The Best English Rail Journeys
Celebrated each year on April 23rd, the date traditionally accepted as the day of Saint George's death in 303 AD, Saint George's Day is the ideal day to celebrate all that is quintessentially English; tea and scones, cricket, and of course, our rich cultural history - including our many delightful train journeys. From nostalgic trips through wild Yorkshire moorland to heritage routes through the pretty Worcestershire and Shropshire countryside, we truly believe that England offers some of the greatest train journeys of all time. So, as a commemorative nod to our patron saint, read on to discover more about three of the best train journeys England has to offer.
The North Yorkshire Moors Railway
The North Yorkshire Moors Railway delights its passengers with a journey reminiscent of a bygone era of rail travel. Trundling through 24 miles of vast Yorkshire countryside, the train traverses the wild moorlands between the market town of Pickering, North Yorkshire, and the coastal resort town of Whitby.
The rail journey begins at the quaint, 1930's style train station in Pickering, at the edge of the dramatic North Yorkshire Moors. From here, the train journeys towards England's scenic northeast coast on a wonderfully nostalgic journey, passing Levisham with its 1912 themed station, Newtondale Halt, and Goathland, famous as the setting of 'Aidensfield' in television's 'Heartbeat' and as the original filming location for Hogsmeade in Harry Potter. After passing the peaceful village of Grosmont, nestled in the lush Esk Valley, the train reaches its final terminus of Whitby, a vibrant coastal town with much to recommend it. Whitby is famed for its beaches, brooding clifftop abbey ruins, fish and chips, jet, and Dracula connection - illustrious Victorian author Bram Stoker was inspired to write his famous Dracula tale after he visited Whitby in the 1800's, taking inspiration from the town's gothic surroundings.
First opened in 1836 as the Whitby and Pickering Railway, the North Yorkshire Moors Railway line was originally used for the transportation of good to and from the coast. After its closure in 1965, the reopening of the line was funded by a dedicated preservation society, and it was rebranded as the North Yorkshire Moors Railway. Passengers travelling on the line today travel in carefully restored carriages hauled by heritage diesel and steam locomotives, as they are treated to sprawling views across the untamed landscapes of 'God's Own County.'
The Severn Valley Railway
Spanning 16 miles through the beautiful Severn Valley, the Severn Valley Railway traces a delightful route along the course of the winding River Severn, crossing the border between Worcestershire and Shropshire. The picturesque heritage railway, which connects the towns of Kidderminster and Bridgnorth, began operating in the 1860's and boasts more than 250,000 visitors each year, making it among the most famous and most treasured railway lines in the country today.
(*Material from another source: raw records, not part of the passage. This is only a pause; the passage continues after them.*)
Experiment gives NiAsSe (P213) a volume of 16.66 Å³/atom (diffraction). Within DFT (r2SCAN), cubic NiAsSe (P2₁3, #198) is found to have an average volume per atom of 16.6 Å3/atom.

Within r²SCAN+rVV10, antiperovskite PbBa₃N is found to have an average volume per atom of 33.6 Å3/atom.

RhCu4Zn (Cmmm) was studied in DFT (PBE), where its average volume per atom equals 12.7 Å3/atom.

hexagonal CdRbAs (P6₃/mmc, #194) was studied in DFT (r2SCAN), where its average volume per atom equals 32.3 Å3/atom.

trigonal GaNi₂MgGe (P3m1, #156) was studied in DFT (r2SCAN), where its average volume per atom equals 14.3 Å3/atom.

Within HSE06+D3, ZrZnPN (P3m1) is found to have an average volume per atom of 15.1 Å3/atom.

orthorhombic IrScB₄ (Immm, #71) was studied in DFT (r2SCAN), where its average volume per atom equals 9.3 Å3/atom.

Nb2Sn5 (F222) was studied in r²SCAN+rVV10, where its average volume per atom equals 23.1 Å3/atom.

monoclinic CuBaLiGe (P2₁/m, #11) was studied in DFT (PBE), where its average volume per atom equals 23.4 Å3/atom.

Within DFT (r2SCAN), TiCoGe (P-62m) is found to have an average volume per atom of 13.7 Å3/atom.

As measured, ZrCl (R-3m) has a volume of 22.37 Å³/atom (diffraction). ZrCl (R-3m) was studied in vdW-DF-cx, where its average volume per atom equals 22.4 Å3/atom.

Within DFT (r2SCAN), rhombohedral AlScMgO₄ (R3m, #160) is found to have an average volume per atom of 10.8 Å3/atom.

We ran r²SCAN+rVV10 on GeTeS4 (space group P-1, triclinic) and found that its theoretical minimum direct energy gap is 1.85 eV.

When CuMn4GaSe8 (space group F-43m) is calculated with DFT-r2SCAN, the mass density is 5.47 g/cc, the E_compound − E_competing phases is 20 meV per atom, the crystal binding energy relative to isolated atoms is 3.56 eV per atom and the DOS(E_F) is 0.37 per eV per atom.

When NbMoSn2 (space group P-3m1, trigonal) is calculated with DFT-r2SCAN, the magnetic moment is 0.00 μ_B/atom.

We ran DFT-r2SCAN on Nb5Pd (space group Cmmm) and found that its bulk modulus B_0 is 185 GPa.

We ran DFT-r2SCAN on Rh3F4 (space group P-1, triclinic) and found that its magnetic moment is 0.00 μ_B/atom.

When Mg3O2S (space group C2/m) is calculated with r²SCAN+rVV10, the ΔE_f is -2.51 eV per atom.

When SrLa2ZnO5 (space group P21/c, monoclinic) is calculated with DFT-r2SCAN, the magnetic moment is 0.00 μ_B/atom.

When Cu3TaO4 (space group I-42m) is calculated with DFT-r2SCAN, the mass density is 7.26 g/cc, the E_compound − E_competing phases is 260 meV per atom, the crystal binding energy relative to isolated atoms is 5.26 eV per atom and the DOS(E_F) is 0.12 per eV per atom.

When Cu5MoO4 (space group P-1, triclinic) is calculated with DFT-r2SCAN, the volume is 11.6 Å³ per atom.

When Sn3Se7 (space group P1, triclinic) is calculated with r²SCAN+rVV10, the ΔE_f is -0.39 eV per atom.

When MnTiN (space group P4/mmm) is calculated with DFT-r2SCAN, the ΔE_f is -1.23 eV per atom.

We ran r²SCAN+rVV10 on WS4 (space group C2, monoclinic) and found that its mass density is 4.32 g/cc, its E_compound − E_competing phases is 23 meV per atom and its crystal binding energy relative to isolated atoms is 4.67 eV per atom.

When Ti2VCN2 (space group Immm, orthorhombic) is calculated with DFT-PBEsol, the ΔE_f is -1.39 eV per atom.

We ran DFT-r2SCAN on ordered In0.5Al1.5O3 (space group Pca21, orthorhombic) and found that its ΔE_f is -2.90 eV per atom.

When Ge (space group I41/a, tetragonal) is calculated with DFT-r2SCAN, the modulus of elasticity in shear is 54 GPa and the Young's modulus E is 126 GPa. As measured, Ge (Fd-3m) has a shear modulus of 54.8 GPa. As measured, Ge (cubic, Fd-3m) has a Young's modulus of 130.3 GPa (298 K).

We ran r²SCAN+U on Mn2SiO4 (space group R-3, rhombohedral) and found that its volume is 13.6 Å³ per atom. In the lab, Mn2SiO4 (Pnma) shows a volume of 11.62 Å³/atom (diffraction).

Cu2HgSiS2Te2 in Fmm2
functional: r2SCAN50
calculated band gap: 3.09 eV

(1 0 0) Ca2CuO3 surface in Immm, 4.8-Å-thick slab
functional: LDA
work function: 3.55 eV

ordered Hf0.75Ti0.25P, (11-20)-oriented film, ~7 Å thick, outermost P replaced by Sb
functional: r2SCAN
density of states within about 0.2 eV of the Fermi level: 0.603 states/eV per atom

MnPd4 in I4/m, (001) surface, 5.9 Å film
functional: r2SCAN
remark: not the ground state
work function: 4.77 eV

Zr6GaBi2 in P-62m, neutral bismuth vacancy defect, 27 atoms per supercell
functional: N12
density of states within about 0.4 eV of the Fermi level: 0.744 states/eV per atom

V2WSi6 in C222, neutral W-on-V antisite, 36-atom cell, from the pure elements
functional: vdW-DF2
remark: doubtful: it includes the strain energy of another functional's geometry
formation energy: 0.82 eV

SnPt2Se6 in P-31m, sheet, 1 layer
functional: HSE06+D3
cleavage energy: 0.24 J/m²

(11-20) SrLaAsS surface in R3m, 6.5-Å-thick slab
functional: HSE06
surface energy: 1.04 J/m²

ordered Sc0.5Al0.25In0.25N in Pm
functional: PET-OMAD-S (machine-learned potential)
formation energy: -1.21 eV per atom

Sc8ZrN6 in R-3, neutral scandium vacancy defect (6-fold site), 30-atom cell, μi = μi(pure element)
functional: HSE06
remark: doubtful: it includes the strain energy of another functional's geometry
formation energy: 4.04 eV

Ti2TaAlC2 in P-3m1
functional: HSE06
density of states within about 0.4 eV of the Fermi level: 0.260 states/eV per atom

NaMg2AlSeS3 in Cm
functional: PBEsol
bulk modulus: 43 GPa

(1 0 0) VCoNi2Si5 surface in Imm2, 7.6-Å-thick slab
functional: PBEsol
density of states within about 0.2 eV of the Fermi level: 0.382 states/eV per atom

CoSn4 in P4/nbm
functional: PBEsol
calculated band gap: 0.00 eV

(1 0 0) Ta3Mo5 surface in I4mm, 4.5-Å-thick slab
functional: r2SCAN
mean distance to the nearest neighbour: 2.572 Å
distance between the film's outermost nuclei: 2.411 Å
shortest distance between two atoms: 2.533 Å

Y2OBr2 in C2/m, 2D slab, thickness of 2 layers
functional: r2SCAN
electron affinity: 4.21 eV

At the PET-OMat-S (machine-learned potential) level, the (110) surface of TmVO4 (I41/amd) (5.0 Å film) shows an E_surf of 0.7 J/m2.
According to SOGGA, a (11-20) slab of CaZrP2 (R3m, #160) (5.7 Å film) has an ionization potential of 3.9 eV.
According to AM05, the neutral lithium vacancy (next to 3 Li and 3 N) in Li6NCl3 (P-3m1, #164) (40-atom cell, from the pure elements) (remark: doubtful: it includes the strain energy of another functional's geometry) has a ΔEf of 1.3 eV.
At the r²SCAN level, ordered FeSbSe0.5S0.5 (P-1, #2) shows a mean atomic volume of 17 Å^3/atom.
According to PBEsol+DMFT, RuCo4Ni3 (Pmm2, #25) has a computed band gap of 0.0 eV.
According to HSE, the neutral nitrogen vacancy (site 2 of 6) in Zr2Ti3NbN6 (Pmm2, #25) (48-atom cell, from the pure elements) (remark: doubtful: it includes the strain energy of another functional's geometry) has a ΔEf of 2.0 eV.
According to DFT-LDA, MgCdSTe (R3m) has a computed HOMO-LUMO gap of 0.200 eV.
In the lab, Cr3NAs (I4/mcm) shows a volume of 11.59 Å³/atom (diffraction). At the r2SCAN+rVV10 level, tetragonal antiperovskite Cr3NAs shows a mean atomic volume of 11 Å^3/atom.
At the r2SCAN+rVV10+SOC level, Sb substituting for Si in SrPd2GaSi (P4/nmm) (1 in 8) shows an average DOS within approximately ±0.4 eV of the Fermi level of 0.516 states/eV per atom.
According to HSE, a (100) slab of Cu5Zn2Al (I4/mmm, #139) (3.7 Å film) has a computed band gap of 0.0 eV.
At the GGA-PBEsol level, a (11-20) slab of ZnMoF6 (R-3, #148) (10.4 Å film) shows a maximum site-projected spin moment of 1.386 μ_B.
At the HSE level, a thin (0001)-oriented layer of Ag4Cu (about 11 Å thick ({111} on the underlying cubic axes), with Pd for the outermost Ag) shows an average DOS within approximately ±0.2 eV of the Fermi level of 0.381 states/eV per atom.
At the HSE level, NaLiZnSe2 (C2/m, #12) shows a mean atomic volume of 22 Å^3/atom.
According to GGA-PBEsol, AuAg2Sn2 (I4mm, #107) has a mean atomic volume of 21 Å^3/atom.
At the GGA-PBEsol level, a molybdenum dopant on a zirconium site in ordered Zr3In0.5Al0.5 (Pm-3, #200) (1 in 24) shows an average DOS within approximately ±0.4 eV of the Fermi level of 1.119 states/eV per atom.
According to mBJ, neutral tantalum on the aluminum site in AlTiTaO6 (P4_2nm, #102) (36-atom cell) has a net spin magnetisation per cell of 2 μ_B and a maximum site-projected spin moment of 0.806 μ_B.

According to PBE, TiAl2BaO6 [R32] has a minimum optical phonon frequency ω_min at the Γ point (imaginary modes negative) of -312.3 cm^-1.
According to PET-OMat-S (machine-learned potential), Ba2SnTiO6 [Amm2] (+3% uniaxial strain along [010]) has an E(ε) − E(0) of 6.989 meV per atom and a uniaxial normal stress (compression negative) of 5.100 GPa.
According to PET-OMAD-S (machine-learned potential), Zr3Hf4N7 [R-3m] has a G_VRH of 146.1 GPa, a VRH-averaged elastic modulus E of 368.0 GPa, a C11 of 436.7 GPa, a C12 of 140.2 GPa, a C13 of 188.2 GPa and a C33 of 384.0 GPa.
According to PBEsol, alpha-quartz SiO2 [P3_121] has a cell volume per atom of 12.9 Å³ per atom. Measurements on it find a volume of 12.58 Å³/atom (diffraction).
compound, symmetry, method, bulk modulus by the RPA [GPa], experiment
HfAg2K2Te4, "C222, #21", the RPA on the bulk modulus (on r2SCAN's orbitals), 22.1, -
SrGeSe2, "Pmc2_1, #26", the RPA on the bulk modulus (on r2SCAN's orbitals), 44, -
CuBS2, I-42d, the RPA on the bulk modulus (on r2SCAN's orbitals), 120.7, -
HfTe4, "P4/mcc, #124", the RPA on the bulk modulus (on r2SCAN's orbitals), 35, -
cubic GeTe, Fm-3m, the RPA on the bulk modulus (on r2SCAN's orbitals), 55.6, GeTe (R3m): bulk modulus = 49.9 GPa
Ti3GeO8, Cmmm, the RPA on the bulk modulus (on r2SCAN's orbitals), 236, -
YZrGa, I4/mmm, the RPA on the bulk modulus (on r2SCAN's orbitals), 80.6, -
chalcopyrite AlCuS2, -, the RPA on the bulk modulus (on r2SCAN's orbitals), 81.1, bulk modulus = 94 GPa (chalcopyrite)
{"compound": "Rb₂PdF₅", "space_group": "P4/mmm", "system": "neutral fluorine self-interstitial, pure-element reservoirs, 32-atom supercell", "method": "LAK", "remark": "doubtful: it includes the strain energy of another functional's geometry", "formation enthalpy [eV]": -1.27}
{"compound": "scrutinyite (lead(IV) oxide)", "system": "erbium dopant on a lead site, 1 in every 16 substituted", "method": "GGA-PBEsol", "computed E_LUMO − E_HOMO [eV]": 0.000}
Simulation summary

Q: What does DFT (r2SCAN) give for ordered Zr₀.₂₅Ti₀.₇₅O₂ [Cm, #8] (under 10 GPa) (remark: doubtful)?
A: The hole eff. mass (directional harmonic avg.) is 3.449 m₀.

Q: What does DFT (LDA) give for ordered Ga₀.₂Al₀.₈P [Imm2, #44] (+1% uniaxial deformation along [010], cell otherwise fixed)?
A: The hole eff. mass (directional harmonic avg.) is 0.305 m₀.

Q: What does DFT-PBE give for Y₂TaNbO₈ [C2, #5]?
A: The hole eff. mass (directional harmonic avg.) is 1.870 m₀.

Task: estimate the revTPSS result for Pb3Zn2S3Se2 [R3m].
Answer: hole eff. mass (directional harmonic avg.) 0.668 m₀

Task: estimate the rev-vdW-DF2 result for ZnSnO₃ [R3c, #161] (-3.6% equibiaxial strain in (0001)).
Answer: hole eff. mass (directional harmonic avg.) 1.729 m₀, strain energy per atom 29.96 meV per atom and mean in-plane stress σ∥ (positive = tensile) -12.52 GPa

Q: What does rVV10 give for GaBP₂ [P-6m2, #187] (remark: doubtful: the gap is so narrow that the bands may be inverted)?
A: The hole eff. mass (directional harmonic avg.) is 0.672 m₀.

Task: estimate the PW91 result for ZnBeSeTe [P3m1, #156].
Answer: hole eff. mass (directional harmonic avg.) 0.325 m₀

Q: What does DFT (r2SCAN) give for antifluorite Li2Se [Fm-3m]?
A: The hole eff. mass (directional harmonic avg.) is 0.616 m₀.

Q: What does DFT (LDA) give for ordered W₀.₇₅Mo₀.₂₅S₂ [Imm2, #44]?
A: The hole eff. mass (directional harmonic avg.) is 0.646 m₀.

Task: estimate the DFT-PBEsol result for Ga₃AlSbPAs₂ [Pm, #6] (+0.75% equibiaxial strain in (001)) (remark: doubtful).
Answer: hole eff. mass (directional harmonic avg.) 0.290 m₀

Q: What does GFN1-xTB (tight binding) give for W4SeS7 [Cm]?
A: The hole eff. mass (directional harmonic avg.) is 0.676 m₀.

Task: estimate the PBEsol+D3(BJ) result for β-Si₃N₄.
Answer: hole eff. mass (directional harmonic avg.) 1.000 m₀

Task: estimate the DFT-PBE result for Sc3Ga2AlN6 [Cm] (+0.8% biaxial strain in the (100) plane).
Answer: hole eff. mass (directional harmonic avg.) 0.824 m₀, strain energy per atom 1.545 meV per atom and mean in-plane stress σ∥ (positive = tensile) 2.398 GPa

Q: What does PBE+U give for TiSiO₄ [P4₁22, #91] (remark: doubtful)?
A: The hole eff. mass (directional harmonic avg.) is 1.510 m₀.

Task: estimate the DFT (LDA) result for GeS₂-II (-1.5% equibiaxial strain in (110)).
Answer: hole eff. mass (directional harmonic avg.) 0.510 m₀, strain energy per atom 1.840 meV per atom and mean in-plane stress σ∥ (positive = tensile) -0.931 GPa

Q: What does DFT-PBE give for Ca5As3H [P63/mcm] (+1% biaxial strain in the (0001) plane)?
A: The hole eff. mass (directional harmonic avg.) is 0.201 m₀, the strain energy per atom is 1.808 meV per atom and the mean in-plane stress σ∥ (positive = tensile) is 1.286 GPa.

At the southern end of the line lies Kidderminster, a large town with a dedicated station operated by the Severn Valley Railway, which serves as the starting point for many of the railway's passengers. Opened in the 1980's, the station is designed in a late Victorian style and boasts a small railway museum which displays an array of railway related artefacts, many of which hark back to the golden days of steam rail travel.
Passing through a total of six charming English country stations, including Highley Station, where the line's Engine House and Visitor & Education Centre is based, the line runs to Bridgnorth. Bridgnorth station is an enchanting end to the scenic route; much of the station building is original, dating as far back as the 1800's - incredibly, the licensed refreshment room, 'The Railwayman's Arms', was originally opened in 1861 and has remained in operation ever since.
The Settle to Carlisle Line
A truly classic rail journey, the famous Settle to Carlisle Line travels on a breathtaking route through the rolling hills of northern England, on a 73-mile long journey between the eponymous towns of Settle and Carlisle.
From Settle, a peaceful market town in North Yorkshire, the line snakes through some of the finest vistas England has to offer on its way to the historical fortress city of Carlisle. Passengers are treated to ever-changing views as they are transported through the verdant Yorkshire Dales, across the Pennines and into the rural county of Cumbria. The line is a true testament to the dexterity of its Victorian engineers, travelling through a total of 11 stations, 14 tunnels and across an amazing 22 viaducts on an undulating route through the rocky terrain.
The Settle to Carlisle line was constructed in the late 1800's and is a part of the National Rail network. Although the line was threatened with closure in the 1980's, rail enthusiasts, local residents and railway authorities successfully fought for its survival, and today the line is more prosperous than ever, serving as a goods line and a commuter line as well as a noted tourist attraction. The line operates a regular diesel sprinter service, delighting its many daily passengers with a sensational journey along one of the most legendary and scenic railway routes in England.